For four years, Paul hosted El Show De Paul Rodriguez, an entertainment talk show for the Spanish-language Univision Network. The groundbreaking bilingual program was a runaway hit whose featured guest included some of the greatest stars from the film, television and music industries. The show reached an international audience throughout the United States and in 17 countries in Central and South America. For the last three years Paul has also hosted "Premio Lo Nuestro," Spanish television’s equivalent to the Grammy’s. "As a result of my international TV show, I’ve been asked to perform throughout the world," said Rodriguez. "Because of the language barrier, few comedians have been able to obtain cross-over appeal on both sides of the border this successfully."

Paul was born in Culican, Mexico, and relocating to East Los Angeles as a young boy, growing up in Compton and attending Dominguez High. In 1977, after a stint in the Air Force, he entered Long Beach City College on the GI bill. He obtained as Associates Arts degree, and then went across town to California State University, Long Beach, intent on becoming an attorney. During an elective theatre course, he worked behind the scenes on a production of the modern southern classic prompted his acting teacher, Murray Becker, to take him to the Comedy Store in Los Angeles for "Amateur Night." The clubs owner offered Paul a job working the door and the opportunity for nightly stints on stage &ndash usually at one or two in the morning. From there, Paul began to hone his act at comedy clubs throughout California and soon held opening acts slots at major concerts, colleges, clubs and comedy showcases throughout the country.

His first big break came while doing comedy warm-ups for Norman Lear’s show "Gloria." Lear ultimately wrote and developed a weekly series for Paul, aka "Pablo," which focused on the life of a Mexican-American family. Although the series was short-lived, it provided invaluable experience and prepared Paul for the rigors of showbiz life. He went on to star in two other series, "Trial and Error" and "Grand Slam" for CBS. Paul’s recent television credits include Kelsey Grammer’s "A Look at Fatherhood" and "Touched by an Angel."
Paul made his feature film debut starring alongside Gary Busey in Universal Pictures comedy DC Cab. He also had co-starring role in Orion Pictures’ "Miracle," Paramount’s "The Whoppie Boys," Columbia Pictures’ "Quicksilver" and Universal’s "Born In East LA." In 1993, he appeared alongside Whoopie Goldberg, Ted Danson and Will Smith in the Warner Brothers comedy, "Made in America." Rodriquez will soon be seen opposite Bridget Fonda and Russell Crow in "Rough Magic."

What has kept him on the success fast track? "My single most important quality is perseverance. Someone once asked me what part of ‘No I didn’t understand, and I said, ‘Just the N and the O.’ All the people I admire were self-made. I believe that everyone makes their own fortune."

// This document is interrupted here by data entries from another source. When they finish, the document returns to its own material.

Relaxed surfaces of KSc12Mg12B42 (P6/mmm)

Miller indices refer to the conventional cell with roughly a = 5.4 Å, c = 31.4 Å. A slab's termination, or an adsorbate's site, needn't be the most stable one. Unless it was free, the lattice is the bulk crystal's, which may come from another functional.

A (20-25) slab (210 B, 5 K, 60 Mg and 60 Sc atoms), relaxed in r2SCAN+rVV10 with the first 128 atoms held:
335
Lattice="5.403 0 0 2.7015 66.8978 0 0 0 26.4259" pbc="T T F"
B 4.503 32.081 11.207
B 6.303 32.081 11.207
B 3.602 54.314 11.183
B 7.204 54.314 11.183
Sc 5.403 18.969 11.307
Mg 2.701 41.32 11.326
Sc 5.403 63.655 11.34
B 1.801 28.267 11.448
B 3.602 28.267 11.448
B 4.506 50.532 11.436
B 6.3 50.532 11.436
B 0.902 6.001 11.464
B 4.501 6.001 11.464
Mg 2.701 15.214 11.57
Sc 5.403 37.568 11.591
Sc 2.701 59.776 11.557
B 1.801 2.219 11.714
B 3.602 2.219 11.714
B 4.502 24.453 11.689
B 6.304 24.453 11.689
K 5.403 11.406 11.814
Mg 2.701 33.74 11.826
Mg 5.403 55.97 11.801
B 1.801 20.593 11.913
B 3.602 20.593 11.913
B 3.602 65.257 11.938
B 7.204 65.257 11.938
Sc 2.701 52.142 12.037
Mg 2.701 7.598 12.057
Sc 5.403 29.934 12.07
B 0.902 16.811 12.164
B 4.501 16.811 12.164
B 1.804 39.178 12.192
B 3.599 39.178 12.192
B 4.502 61.443 12.179
B 6.303 61.443 12.179
Sc 5.403 3.843 12.32
Sc 2.701 26.055 12.287
Mg 5.403 48.39 12.301
B 4.503 35.396 12.444
B 6.303 35.396 12.444
B 3.602 57.629 12.42
B 7.204 57.629 12.42
Mg 5.403 22.249 12.531
Mg 2.701 0.018 12.557
B 4.502 53.769 12.644
B 6.304 53.769 12.644
B 1.801 31.536 12.669
B 3.602 31.536 12.669
Sc 2.701 18.424 12.768
Mg 5.403 40.707 12.763
Sc 2.701 63.11 12.801
B 1.799 5.457 12.92
B 3.604 5.457 12.92
B 4.502 27.721 12.91
B 6.303 27.721 12.91
B 3.604 49.986 12.899
B 7.202 49.986 12.899
Sc 5.403 59.231 13.018
Mg 5.403 14.736 13.057
Sc 2.701 37.019 13.051
B 0.901 1.674 13.175
B 4.502 1.674 13.175
B 1.801 23.907 13.15
B 3.602 23.907 13.15
Mg 5.403 33.194 13.288
Mg 2.701 55.425 13.262
B 0.9 20.047 13.375
B 4.503 20.047 13.375
B 4.503 64.712 13.399
B 6.303 64.712 13.399
Mg 5.403 7.053 13.518
Sc 2.701 29.388 13.532
Sc 5.403 51.6 13.499
B 1.804 16.265 13.627
B 3.599 16.265 13.627
B 3.602 60.898 13.64
B 7.204 60.898 13.64
Sc 5.403 25.509 13.749
B 4.501 38.632 13.655
B 6.305 38.632 13.655
Sc 2.701 3.301 13.782
Mg 2.701 47.845 13.762
B 1.801 34.85 13.906
B 3.602 34.85 13.906
B 4.502 57.083 13.881
B 6.304 57.083 13.881
Mg 2.701 21.703 13.993
K 5.403 44.037 14.005
Mg 2.701 66.371 14.018
B 4.502 30.99 14.13
B 6.304 30.99 14.13
B 3.602 53.224 14.105
B 7.204 53.224 14.105
Sc 5.403 17.875 14.229
Mg 2.701 40.229 14.249
Sc 5.403 62.564 14.262
B 0.897 4.911 14.383
B 4.506 4.911 14.383
B 1.801 27.176 14.371
B 3.602 27.176 14.371
B 4.501 49.442 14.355
B 6.305 49.442 14.355
Mg 2.701 14.123 14.493
Sc 5.403 36.474 14.512
Sc 2.701 58.686 14.479
B 1.801 1.129 14.636
B 3.602 1.129 14.636
B 4.503 23.362 14.612
B 6.303 23.362 14.612
Mg 2.701 32.649 14.749
Mg 5.403 54.879 14.723
B 1.801 19.502 14.836
B 3.602 19.502 14.836
B 3.602 64.167 14.86
B 7.204 64.167 14.86
Mg 2.701 6.44 14.954
Sc 5.403 28.843 14.993
Sc 2.701 51.054 14.96
B 0.902 15.719 15.091
B 4.501 15.719 15.091
B 1.799 38.088 15.112
B 3.604 38.088 15.112
B 4.502 60.352 15.101
B 6.303 60.352 15.101
Sc 5.403 2.752 15.243
Sc 2.701 24.964 15.21
Mg 5.403 47.366 15.248
Mg 2.701 39.239 7.294
Mg 2.701 50.298 7.796
Sc 2.701 5.408 7.924
Sc 5.403 27.626 7.911
B 1.93 18.313 7.967
B 3.473 18.313 7.967
B 4.625 40.655 8.014
B 6.181 40.655 8.014
B 3.471 63.008 8.021
B 7.335 63.008 8.021
Mg 5.403 1.77 8.272
Sc 5.403 20.068 8.336
Mg 2.701 23.982 8.25
B 1.927 36.926 8.285
B 3.476 36.926 8.285
B 4.633 59.076 8.282
B 6.173 59.076 8.282
Sc 5.403 64.775 8.364
Sc 2.701 60.793 8.501
B 0.81 6.962 8.611
B 4.593 6.962 8.611
B 1.905 29.177 8.632
B 3.498 29.177 8.632
B 4.634 33.12 8.573
B 6.172 33.12 8.573
Sc 5.403 38.471 8.589
B 4.603 51.372 8.607
B 6.203 51.372 8.607
B 3.47 55.345 8.554
B 7.336 55.345 8.554
Mg 2.701 8.373 8.688
Mg 2.701 16.28 8.672
Mg 2.701 34.752 8.818
Mg 5.403 56.948 8.821
B 1.871 3.28 8.897
B 3.532 3.28 8.897
B 4.572 25.505 8.869
B 6.234 25.505 8.869
Sc 5.403 30.899 8.982
Sc 2.701 53.126 8.955
B 0.88 17.935 9.22
B 4.523 17.935 9.22
B 1.903 21.739 9.156
B 3.5 21.739 9.156
B 4.517 62.602 9.241
B 6.289 62.602 9.241
B 3.502 66.42 9.185
B 7.304 66.42 9.185
Sc 5.403 4.793 9.344
Sc 2.701 27.011 9.316
B 1.819 40.28 9.258
B 3.584 40.28 9.258
Mg 5.403 49.339 9.425
B 4.513 36.485 9.54
B 6.293 36.485 9.54
B 3.595 58.743 9.511
B 7.211 58.743 9.511
Mg 2.701 1.093 9.599
Mg 5.403 23.32 9.572
B 1.813 32.627 9.724
B 3.59 32.627 9.724
B 4.514 54.849 9.704
B 6.292 54.849 9.704
Mg 5.403 41.879 9.847
Sc 2.701 19.543 9.873
Sc 2.701 64.226 9.911
B 1.814 6.45 9.963
B 3.589 6.45 9.963
B 4.517 28.77 9.962
B 6.289 28.77 9.962
B 3.587 51.068 9.984
B 7.219 51.068 9.984
Mg 5.403 15.809 10.095
Sc 5.403 60.427 10.111
Sc 2.701 38.172 10.212
K 2.701 45.254 10.217
B 0.902 2.759 10.292
B 4.501 2.759 10.292
B 1.801 24.983 10.264
B 3.602 24.983 10.264
B 0.88 21.13 10.432
B 4.523 21.13 10.432
Mg 5.403 34.33 10.426
Mg 2.701 56.574 10.402
Mg 5.403 8.069 10.506
B 4.523 65.809 10.46
B 6.283 65.809 10.46
Sc 2.701 30.464 10.572
Sc 5.403 52.68 10.552
B 1.807 17.352 10.711
B 3.596 17.352 10.711
B 4.519 39.726 10.719
B 6.286 39.726 10.719
B 3.588 61.997 10.717
B 7.218 61.997 10.717
Mg 2.701 48.967 10.827
Sc 2.701 4.38 10.909
Sc 5.403 26.626 10.858
B 1.817 35.925 10.981
B 3.586 35.925 10.981
B 4.515 58.164 10.965
B 6.291 58.164 10.965
Mg 2.701 22.81 11.144
Mg 5.403 0.585 11.172
Mg 5.403 21.154 15.397
B 4.515 34.326 15.378
B 6.291 34.326 15.378
B 3.59 56.554 15.357
B 7.216 56.554 15.357
Mg 5.403 65.816 15.424
B 1.815 30.431 15.593
B 3.588 30.431 15.593
B 4.513 52.686 15.558
B 6.293 52.686 15.558
K 2.701 10.057 15.656
Sc 2.701 17.353 15.653
Mg 5.403 39.708 15.727
Sc 2.701 62.002 15.693
B 1.801 4.34 15.85
B 3.602 4.34 15.85
B 4.508 26.63 15.85
B 6.298 26.63 15.85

Rodriguez remains strongly rooted in the Latino community, working with civic and educational groups, and hosting a number of charity events to benefit the National Hispanic Scholarship Fund (NHSF). Rodriguez has raised nearly a million dollars for the NHSF through his hosted benefit concerts and his Paul Rodriguez NHSF Golf Classic, to be held in August for the eighth consecutive year. He also contributes to such charitable effects as Farm Aid, Education First, The National Leukemia Telthon, Hurricane Relief, Camp David Gonzales, Vital Options Center, Cities and Schools, Housing Now, Project Literacy and NALEO. Rodriguez is also an active participant in Comic Relief, with memorable appearances on HBO program every year since its inception.

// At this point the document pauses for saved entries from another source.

N -10.177 4.19 6.021
N -7.265 4.194 6.008
N -4.352 4.19 6.021
N -11.626 6.712 6.003
N -8.717 6.719 6.021
N -5.812 6.719 6.021
N -2.904 6.712 6.003
Ti -7.265 2.517 7.309
Ti -8.717 5.033 7.309
Ti -5.812 5.033 7.309

Cu in place of one N atom (Al25CuN49Ti25), relaxed in r2SCAN:
100
Lattice="-7.2647 -4.1943 4.8772 0 8.3885 4.8772 -7.2647 4.1943 -4.8772" pbc="T T T"
Al -7.265 4.194 -4.868
Ti -8.81 3.302 -2.512
Ti -5.719 3.302 -2.512
Ti -7.265 5.979 -2.512
N -8.731 1.629 -1.117
N -5.798 1.629 -1.117
N -11.623 1.678 -1.142
N -2.907 1.678 -1.142
N -10.219 4.207 -1.117
N -4.31 4.207 -1.117
N -8.753 6.747 -1.117
N -5.777 6.747 -1.117
N -7.265 9.226 -1.142
Cu -7.265 4.194 -1.025
Al -10.169 2.518 -0.005
Al -4.361 2.518 -0.005
Al -7.265 7.548 -0.005
Al -7.265 2.283 0.083
Al -8.919 5.15 0.083
Al -5.61 5.15 0.083
N -13.067 0.844 1.111
N -10.171 0.837 1.136
N -4.358 0.837 1.136
N -1.462 0.844 1.111
N -11.625 3.356 1.136
N -8.721 3.353 1.119
N -5.808 3.353 1.119
N -2.904 3.356 1.136
N -7.265 5.876 1.119
N -8.719 8.39 1.136
N -5.81 8.39 1.136
N -7.265 10.894 1.111
N -7.265 0.776 1.168
N -10.225 5.903 1.168
N -4.304 5.903 1.168
Ti -10.196 -0.838 2.442
Ti -7.265 -0.846 2.445
Ti -4.333 -0.838 2.442
Ti -11.629 1.674 2.435
Ti -2.9 1.674 2.435
Ti -13.089 4.172 2.442
Ti -7.265 4.194 2.412
Ti -1.441 4.172 2.442
Ti -11.629 6.714 2.445
Ti -2.9 6.714 2.445
Ti -10.157 9.249 2.442
Ti -7.265 9.234 2.435
Ti -4.372 9.249 2.442
Ti -8.742 1.694 2.45
Ti -5.788 1.694 2.45
Ti -10.168 4.165 2.45
Ti -4.361 4.165 2.45
Ti -8.691 6.723 2.45
Ti -5.838 6.723 2.45
N -7.265 -2.519 3.737
N -8.708 0.001 3.741
N -5.821 0.001 3.741
N -7.265 2.52 3.736
N -11.618 5.041 3.741
N -8.714 5.031 3.736
N -5.815 5.031 3.736
N -2.911 5.041 3.741
N -10.174 7.541 3.741
N -4.355 7.541 3.741
N -13.079 7.551 3.737
N -1.451 7.551 3.737
N -10.166 2.519 3.759
N -4.363 2.519 3.759
N -7.265 7.545 3.759
Al -8.727 -1.679 4.86
Al -5.803 -1.679 4.86
Al -10.121 0.839 4.879
Al -7.265 0.847 4.871
Al -4.409 0.839 4.879
Al -11.598 3.398 4.879
Al -8.711 3.359 4.877
Al -5.819 3.359 4.877
Al -2.931 3.398 4.879
Al -13.083 5.865 4.86
Al -10.164 5.868 4.871
Al -7.265 5.864 4.877
Al -4.365 5.868 4.871
Al -1.447 5.865 4.86
Al -8.742 8.345 4.879
Al -5.787 8.345 4.879
Al -11.62 8.397 4.86
Al -2.909 8.397 4.86
N -7.265 -0.812 5.971
N -8.709 1.686 6.01
N -5.821 1.686 6.01
N -10.159 4.198 6.01
N -7.265 4.194 6.003
N -4.371 4.198 6.01
N -11.6 6.697 5.971
N -8.715 6.699 6.01
N -5.815 6.699 6.01
N -2.929 6.697 5.971
Ti -7.265 2.523 7.309
Ti -8.712 5.03 7.309
Ti -5.817 5.03 7.309

Ga in place of one Al atom (Al24GaN50Ti25), relaxed in r2SCAN:
100
Lattice="-7.2647 -4.1943 4.8772 0 8.3885 4.8772 -7.2647 4.1943 -4.8772" pbc="T T T"
Ti -8.721 3.353 -2.433
Ti -5.808 3.353 -2.433
Ti -7.265 5.876 -2.433
N -11.624 1.678 -1.132
N -8.717 1.677 -1.131
N -5.812 1.677 -1.131
N -2.906 1.678 -1.132
N -10.171 4.195 -1.131
N -7.265 4.194 -1.131
N -4.359 4.195 -1.131
N -8.718 6.711 -1.131
N -5.811 6.711 -1.131
N -7.265 9.228 -1.132
Al -11.614 0 0
Al -8.718 0 0
Al -5.812 0 0
Al -2.916 0 0
Ga 0 0 0
Al -10.17 2.517 0.001
Al -7.265 2.517 0
Al -4.36 2.517 0.001
Al -1.458 2.525 0
Al -8.717 5.033 0
Al -5.812 5.033 0
Al -2.906 5.033 0
Al -7.265 7.549 0.001
Al -4.359 7.55 0
Al -5.807 10.058 0
N -10.167 0.84 1.132
N -7.265 0.842 1.128
N -4.362 0.84 1.132
N -11.621 3.358 1.132
N -8.716 3.356 1.131
N -5.813 3.356 1.131
N -2.908 3.358 1.132
N -10.168 5.871 1.128
N -7.265 5.87 1.131
N -4.361 5.871 1.128
N -8.718 8.385 1.132
N -5.811 8.385 1.132
N -13.047 0.856 1.152
N -1.483 0.856 1.152
N -7.265 10.871 1.152
Ti -10.17 -0.838 2.439
Ti -7.265 -0.824 2.432
Ti -4.359 -0.838 2.439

Although Rodriguez has many goal and aspirations as a comedian, actor, director, and producer, the most important is his contribution as a Latino in Hollywood. "My goal is to make a significant contribution to advancing the Latino image in American film and TV. And, I hope that before I through, that American Television will no longer be just black and white… but, that it will truly be… in color."